● DESCRIPTION OF THE TASK
Answer the following questions from the passage on customer health score indicators below.
(a) What would only 10 completed tasks and checklists a week indicate for a company with 100 employees?
(b) Which two aspects of product usage must be accounted for when considering the product usage rate?
(c) How is the Customer Manager Pulse defined?

For instance, let’s say a small company with 10 employees signed up to Process Street. If they completed 10 tasks and checklists in a week, then this would be a good sign. However, if a company with 100 employees had only 10 completed tasks and checklists a week, then this would indicate a poor product usage rate.
Product usage rate: total number of users/signups ÷ number of active/engaged users
In summary, when considering the product usage rate, you need to account for the depth of product usage (% of product use) and the breadth of product usage (# of licenses).
Product usage rate indicates issues with your product/service offerings. Use this metric along with customer feedback/support ticket information to get to the root cause of where you’re going wrong.
Find out how to perform a root cause analysis, to get to the bottom of a poor-performing product/service offering by reading: How to Perform a Root Cause Analysis (Free Template)
Customer health score indicator #3: Customer Manager Pulse
The Customer Manager Pulse (CSM) is a subjective grade that Customer Success Managers give each account they manage. You can think of this measure as a gut check on the happiness of your customers.
This customer health score indicator is open to your interpretation on how you want to scale it.

● THE DATA
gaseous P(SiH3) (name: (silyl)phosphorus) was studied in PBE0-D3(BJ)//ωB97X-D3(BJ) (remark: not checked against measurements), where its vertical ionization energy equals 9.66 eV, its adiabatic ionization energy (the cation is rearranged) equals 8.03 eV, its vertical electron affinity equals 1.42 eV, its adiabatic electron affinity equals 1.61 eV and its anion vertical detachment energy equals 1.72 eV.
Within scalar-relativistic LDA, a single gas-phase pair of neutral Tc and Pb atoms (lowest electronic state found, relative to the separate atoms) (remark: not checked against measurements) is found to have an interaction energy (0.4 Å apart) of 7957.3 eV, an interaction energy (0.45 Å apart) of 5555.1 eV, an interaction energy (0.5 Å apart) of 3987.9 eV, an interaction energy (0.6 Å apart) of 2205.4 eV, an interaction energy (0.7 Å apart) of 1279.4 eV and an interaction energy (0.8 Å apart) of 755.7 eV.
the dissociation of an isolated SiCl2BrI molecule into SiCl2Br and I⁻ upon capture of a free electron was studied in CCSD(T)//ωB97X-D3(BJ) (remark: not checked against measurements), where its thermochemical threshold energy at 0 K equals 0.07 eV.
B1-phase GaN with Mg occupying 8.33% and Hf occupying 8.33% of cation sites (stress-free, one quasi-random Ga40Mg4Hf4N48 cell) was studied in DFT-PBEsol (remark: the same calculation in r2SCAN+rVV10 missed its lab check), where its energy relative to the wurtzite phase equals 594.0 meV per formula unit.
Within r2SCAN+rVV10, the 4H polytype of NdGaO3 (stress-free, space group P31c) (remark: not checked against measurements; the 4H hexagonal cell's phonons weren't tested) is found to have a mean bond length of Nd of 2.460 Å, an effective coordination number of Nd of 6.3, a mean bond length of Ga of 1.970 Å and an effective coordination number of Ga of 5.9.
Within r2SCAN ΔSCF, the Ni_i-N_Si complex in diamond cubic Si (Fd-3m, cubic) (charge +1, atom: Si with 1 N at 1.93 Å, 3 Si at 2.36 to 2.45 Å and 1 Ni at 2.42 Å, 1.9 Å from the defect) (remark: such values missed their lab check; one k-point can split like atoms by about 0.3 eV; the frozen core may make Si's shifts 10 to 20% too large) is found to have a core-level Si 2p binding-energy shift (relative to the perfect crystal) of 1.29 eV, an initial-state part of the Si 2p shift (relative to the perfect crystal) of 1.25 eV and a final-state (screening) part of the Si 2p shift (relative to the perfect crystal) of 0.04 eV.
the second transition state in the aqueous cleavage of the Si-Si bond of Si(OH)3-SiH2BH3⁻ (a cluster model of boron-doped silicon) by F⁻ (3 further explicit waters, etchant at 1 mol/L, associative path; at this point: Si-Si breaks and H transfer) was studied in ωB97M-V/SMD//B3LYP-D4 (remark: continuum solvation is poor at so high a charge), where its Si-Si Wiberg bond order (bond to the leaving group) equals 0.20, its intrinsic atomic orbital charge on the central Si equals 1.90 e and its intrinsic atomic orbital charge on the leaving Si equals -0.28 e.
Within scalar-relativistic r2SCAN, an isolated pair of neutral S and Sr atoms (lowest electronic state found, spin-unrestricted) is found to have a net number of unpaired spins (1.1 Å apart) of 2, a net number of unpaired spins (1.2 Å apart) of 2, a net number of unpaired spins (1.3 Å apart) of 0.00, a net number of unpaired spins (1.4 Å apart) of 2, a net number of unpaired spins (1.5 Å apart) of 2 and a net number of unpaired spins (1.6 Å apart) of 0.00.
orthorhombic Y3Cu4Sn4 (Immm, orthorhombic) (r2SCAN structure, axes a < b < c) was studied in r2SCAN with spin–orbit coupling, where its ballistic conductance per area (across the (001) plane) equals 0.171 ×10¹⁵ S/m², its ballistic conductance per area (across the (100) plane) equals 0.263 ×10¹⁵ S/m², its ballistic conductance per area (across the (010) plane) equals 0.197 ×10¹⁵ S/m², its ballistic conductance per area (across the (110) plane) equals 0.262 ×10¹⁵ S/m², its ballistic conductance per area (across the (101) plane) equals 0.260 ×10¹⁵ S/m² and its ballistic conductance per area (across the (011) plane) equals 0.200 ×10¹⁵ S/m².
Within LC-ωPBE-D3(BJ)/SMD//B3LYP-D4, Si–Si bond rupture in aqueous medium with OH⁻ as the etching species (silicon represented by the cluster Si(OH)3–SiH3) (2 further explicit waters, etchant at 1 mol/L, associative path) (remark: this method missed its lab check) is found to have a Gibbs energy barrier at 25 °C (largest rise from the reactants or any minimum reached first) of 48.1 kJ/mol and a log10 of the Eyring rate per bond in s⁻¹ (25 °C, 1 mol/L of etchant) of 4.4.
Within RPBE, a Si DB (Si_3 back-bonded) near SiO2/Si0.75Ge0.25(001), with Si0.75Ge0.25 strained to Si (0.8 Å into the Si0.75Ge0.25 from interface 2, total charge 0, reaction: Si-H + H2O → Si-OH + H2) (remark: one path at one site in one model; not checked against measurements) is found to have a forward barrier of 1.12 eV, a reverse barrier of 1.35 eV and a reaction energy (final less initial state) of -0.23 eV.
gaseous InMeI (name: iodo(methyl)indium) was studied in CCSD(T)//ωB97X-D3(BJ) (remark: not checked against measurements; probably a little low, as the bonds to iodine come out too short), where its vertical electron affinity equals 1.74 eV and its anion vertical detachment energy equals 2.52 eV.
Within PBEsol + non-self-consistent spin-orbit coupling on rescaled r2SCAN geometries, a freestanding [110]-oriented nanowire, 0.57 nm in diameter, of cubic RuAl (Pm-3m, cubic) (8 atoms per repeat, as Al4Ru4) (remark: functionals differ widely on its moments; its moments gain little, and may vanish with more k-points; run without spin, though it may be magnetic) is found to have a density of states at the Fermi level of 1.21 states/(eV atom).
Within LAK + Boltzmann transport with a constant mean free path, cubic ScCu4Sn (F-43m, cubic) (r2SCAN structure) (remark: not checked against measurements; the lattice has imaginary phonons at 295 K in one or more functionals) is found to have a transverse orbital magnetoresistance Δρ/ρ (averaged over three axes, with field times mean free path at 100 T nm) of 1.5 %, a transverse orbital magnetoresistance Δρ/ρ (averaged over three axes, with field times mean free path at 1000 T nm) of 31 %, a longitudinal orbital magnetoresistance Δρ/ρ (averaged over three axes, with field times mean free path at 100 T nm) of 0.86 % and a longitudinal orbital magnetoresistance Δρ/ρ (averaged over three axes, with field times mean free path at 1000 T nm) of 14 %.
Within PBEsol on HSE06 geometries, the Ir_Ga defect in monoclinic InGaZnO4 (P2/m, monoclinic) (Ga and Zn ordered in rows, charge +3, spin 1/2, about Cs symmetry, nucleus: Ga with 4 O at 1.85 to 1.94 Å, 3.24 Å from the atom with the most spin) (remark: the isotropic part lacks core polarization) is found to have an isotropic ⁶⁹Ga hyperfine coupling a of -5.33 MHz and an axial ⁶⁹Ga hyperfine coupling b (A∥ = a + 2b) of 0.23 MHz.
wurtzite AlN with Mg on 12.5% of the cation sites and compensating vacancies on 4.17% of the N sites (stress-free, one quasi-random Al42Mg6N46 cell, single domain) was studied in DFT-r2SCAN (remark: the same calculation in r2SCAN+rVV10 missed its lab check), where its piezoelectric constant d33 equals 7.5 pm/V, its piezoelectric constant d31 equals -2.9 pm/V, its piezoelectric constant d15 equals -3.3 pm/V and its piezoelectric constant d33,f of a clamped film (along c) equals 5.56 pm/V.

==

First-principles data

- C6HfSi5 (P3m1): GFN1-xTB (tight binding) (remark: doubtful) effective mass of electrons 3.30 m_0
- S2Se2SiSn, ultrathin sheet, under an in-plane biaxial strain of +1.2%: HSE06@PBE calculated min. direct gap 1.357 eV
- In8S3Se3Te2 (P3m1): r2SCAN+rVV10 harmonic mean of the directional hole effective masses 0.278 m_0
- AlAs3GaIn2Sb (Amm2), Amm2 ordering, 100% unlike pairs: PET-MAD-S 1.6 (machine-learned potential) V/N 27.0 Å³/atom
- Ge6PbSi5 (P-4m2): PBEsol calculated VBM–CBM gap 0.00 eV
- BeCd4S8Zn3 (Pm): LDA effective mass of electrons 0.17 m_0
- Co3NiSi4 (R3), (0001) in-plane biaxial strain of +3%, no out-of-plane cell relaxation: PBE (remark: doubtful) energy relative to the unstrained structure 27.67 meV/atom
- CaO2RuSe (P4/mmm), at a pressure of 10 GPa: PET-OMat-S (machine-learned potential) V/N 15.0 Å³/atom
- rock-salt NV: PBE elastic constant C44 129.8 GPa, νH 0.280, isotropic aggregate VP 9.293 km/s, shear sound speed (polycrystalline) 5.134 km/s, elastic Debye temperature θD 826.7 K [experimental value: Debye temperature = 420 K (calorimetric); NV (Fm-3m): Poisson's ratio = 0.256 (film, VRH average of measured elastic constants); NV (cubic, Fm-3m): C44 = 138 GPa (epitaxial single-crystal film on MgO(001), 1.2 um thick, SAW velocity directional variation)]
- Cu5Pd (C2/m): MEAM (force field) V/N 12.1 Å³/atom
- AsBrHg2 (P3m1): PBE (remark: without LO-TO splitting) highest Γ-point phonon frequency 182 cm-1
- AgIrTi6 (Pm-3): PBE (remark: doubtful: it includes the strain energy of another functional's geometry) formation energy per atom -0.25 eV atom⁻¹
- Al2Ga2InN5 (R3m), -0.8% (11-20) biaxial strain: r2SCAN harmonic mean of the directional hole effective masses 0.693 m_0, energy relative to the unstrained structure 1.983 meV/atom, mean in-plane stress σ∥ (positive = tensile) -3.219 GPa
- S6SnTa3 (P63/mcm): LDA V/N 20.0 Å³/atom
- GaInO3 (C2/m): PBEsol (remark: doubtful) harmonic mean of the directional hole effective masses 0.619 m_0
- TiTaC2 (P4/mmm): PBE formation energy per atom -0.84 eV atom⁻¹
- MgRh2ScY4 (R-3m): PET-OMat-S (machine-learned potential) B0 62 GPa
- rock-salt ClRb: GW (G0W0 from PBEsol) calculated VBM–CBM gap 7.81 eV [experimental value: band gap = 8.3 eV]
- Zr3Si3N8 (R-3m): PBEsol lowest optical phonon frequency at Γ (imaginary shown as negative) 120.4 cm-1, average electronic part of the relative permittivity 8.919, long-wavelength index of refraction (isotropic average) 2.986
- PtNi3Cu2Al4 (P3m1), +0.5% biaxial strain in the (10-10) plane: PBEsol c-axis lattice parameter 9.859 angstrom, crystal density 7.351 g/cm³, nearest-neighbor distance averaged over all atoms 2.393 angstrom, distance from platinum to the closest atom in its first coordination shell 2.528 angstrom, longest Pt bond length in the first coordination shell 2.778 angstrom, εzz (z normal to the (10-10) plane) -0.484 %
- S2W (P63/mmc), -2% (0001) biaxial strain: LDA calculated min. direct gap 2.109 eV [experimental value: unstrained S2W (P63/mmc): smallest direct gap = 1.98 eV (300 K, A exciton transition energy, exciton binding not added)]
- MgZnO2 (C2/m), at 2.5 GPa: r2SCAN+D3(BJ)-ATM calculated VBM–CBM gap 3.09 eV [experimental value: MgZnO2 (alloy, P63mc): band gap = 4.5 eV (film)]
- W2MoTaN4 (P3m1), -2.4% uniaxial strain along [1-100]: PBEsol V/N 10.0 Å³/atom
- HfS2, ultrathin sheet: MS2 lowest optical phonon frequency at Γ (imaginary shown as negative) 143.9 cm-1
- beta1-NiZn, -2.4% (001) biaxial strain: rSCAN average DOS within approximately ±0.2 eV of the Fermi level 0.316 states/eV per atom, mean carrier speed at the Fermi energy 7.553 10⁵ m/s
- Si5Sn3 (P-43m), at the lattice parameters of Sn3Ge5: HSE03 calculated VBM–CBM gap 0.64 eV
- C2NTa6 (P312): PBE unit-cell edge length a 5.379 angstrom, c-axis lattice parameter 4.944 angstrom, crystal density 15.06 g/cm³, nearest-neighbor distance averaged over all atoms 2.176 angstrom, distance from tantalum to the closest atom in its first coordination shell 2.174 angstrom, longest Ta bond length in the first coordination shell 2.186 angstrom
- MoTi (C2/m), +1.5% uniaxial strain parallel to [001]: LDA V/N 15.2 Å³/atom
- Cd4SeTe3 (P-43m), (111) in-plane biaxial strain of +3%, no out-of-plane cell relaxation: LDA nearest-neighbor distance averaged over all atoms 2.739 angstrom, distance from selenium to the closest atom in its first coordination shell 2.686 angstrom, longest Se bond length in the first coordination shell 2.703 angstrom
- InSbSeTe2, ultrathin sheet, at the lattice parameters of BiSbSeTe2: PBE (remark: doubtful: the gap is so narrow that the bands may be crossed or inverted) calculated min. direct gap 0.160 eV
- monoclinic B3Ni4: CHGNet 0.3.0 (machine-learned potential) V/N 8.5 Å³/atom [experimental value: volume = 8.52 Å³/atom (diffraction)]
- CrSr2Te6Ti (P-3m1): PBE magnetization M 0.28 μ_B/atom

---

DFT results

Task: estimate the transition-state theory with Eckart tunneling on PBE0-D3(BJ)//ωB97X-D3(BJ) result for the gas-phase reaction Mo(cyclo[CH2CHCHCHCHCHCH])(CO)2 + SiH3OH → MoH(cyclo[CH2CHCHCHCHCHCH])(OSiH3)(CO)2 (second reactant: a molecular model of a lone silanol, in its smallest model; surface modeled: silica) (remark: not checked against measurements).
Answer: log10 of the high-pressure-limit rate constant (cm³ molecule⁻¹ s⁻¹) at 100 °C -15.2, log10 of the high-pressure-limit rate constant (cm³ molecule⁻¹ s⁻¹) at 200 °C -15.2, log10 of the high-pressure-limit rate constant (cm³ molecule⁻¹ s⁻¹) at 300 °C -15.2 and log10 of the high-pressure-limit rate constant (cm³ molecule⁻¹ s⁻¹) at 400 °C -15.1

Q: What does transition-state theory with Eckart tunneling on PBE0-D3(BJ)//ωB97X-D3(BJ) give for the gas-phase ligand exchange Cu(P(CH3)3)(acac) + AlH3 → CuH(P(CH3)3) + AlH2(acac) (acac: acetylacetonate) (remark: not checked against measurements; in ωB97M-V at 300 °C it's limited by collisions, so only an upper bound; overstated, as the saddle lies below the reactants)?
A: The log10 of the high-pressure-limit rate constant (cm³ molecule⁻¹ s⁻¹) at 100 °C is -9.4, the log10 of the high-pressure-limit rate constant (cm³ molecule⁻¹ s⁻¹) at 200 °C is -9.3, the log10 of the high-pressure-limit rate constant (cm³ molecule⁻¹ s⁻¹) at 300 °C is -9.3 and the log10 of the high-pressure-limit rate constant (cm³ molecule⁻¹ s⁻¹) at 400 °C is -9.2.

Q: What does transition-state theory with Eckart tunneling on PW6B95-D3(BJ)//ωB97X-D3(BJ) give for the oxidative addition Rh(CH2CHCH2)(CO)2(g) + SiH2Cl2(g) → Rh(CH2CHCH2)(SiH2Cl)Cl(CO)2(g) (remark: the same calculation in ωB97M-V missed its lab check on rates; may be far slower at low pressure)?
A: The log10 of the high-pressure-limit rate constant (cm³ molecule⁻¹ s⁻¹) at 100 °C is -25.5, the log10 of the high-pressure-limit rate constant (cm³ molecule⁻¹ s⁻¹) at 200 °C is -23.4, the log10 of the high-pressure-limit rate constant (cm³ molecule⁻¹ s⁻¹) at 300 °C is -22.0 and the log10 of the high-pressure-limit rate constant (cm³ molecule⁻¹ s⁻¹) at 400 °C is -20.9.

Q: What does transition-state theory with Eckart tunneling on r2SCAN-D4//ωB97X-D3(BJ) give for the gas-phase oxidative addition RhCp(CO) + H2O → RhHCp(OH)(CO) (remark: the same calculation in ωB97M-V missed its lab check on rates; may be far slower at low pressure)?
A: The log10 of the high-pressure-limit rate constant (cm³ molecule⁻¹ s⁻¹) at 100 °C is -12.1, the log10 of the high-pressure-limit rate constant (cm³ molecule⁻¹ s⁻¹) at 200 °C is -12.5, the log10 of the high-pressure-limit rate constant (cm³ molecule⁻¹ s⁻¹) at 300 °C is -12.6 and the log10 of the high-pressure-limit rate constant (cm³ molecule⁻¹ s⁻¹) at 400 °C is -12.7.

● THE COMPLETED TASK
(a) A poor product usage rate.
(b) The depth of product usage (percentage of product use) and the breadth of product usage (number of licenses).
(c) It is a subjective grade that Customer Success Managers give each account they manage.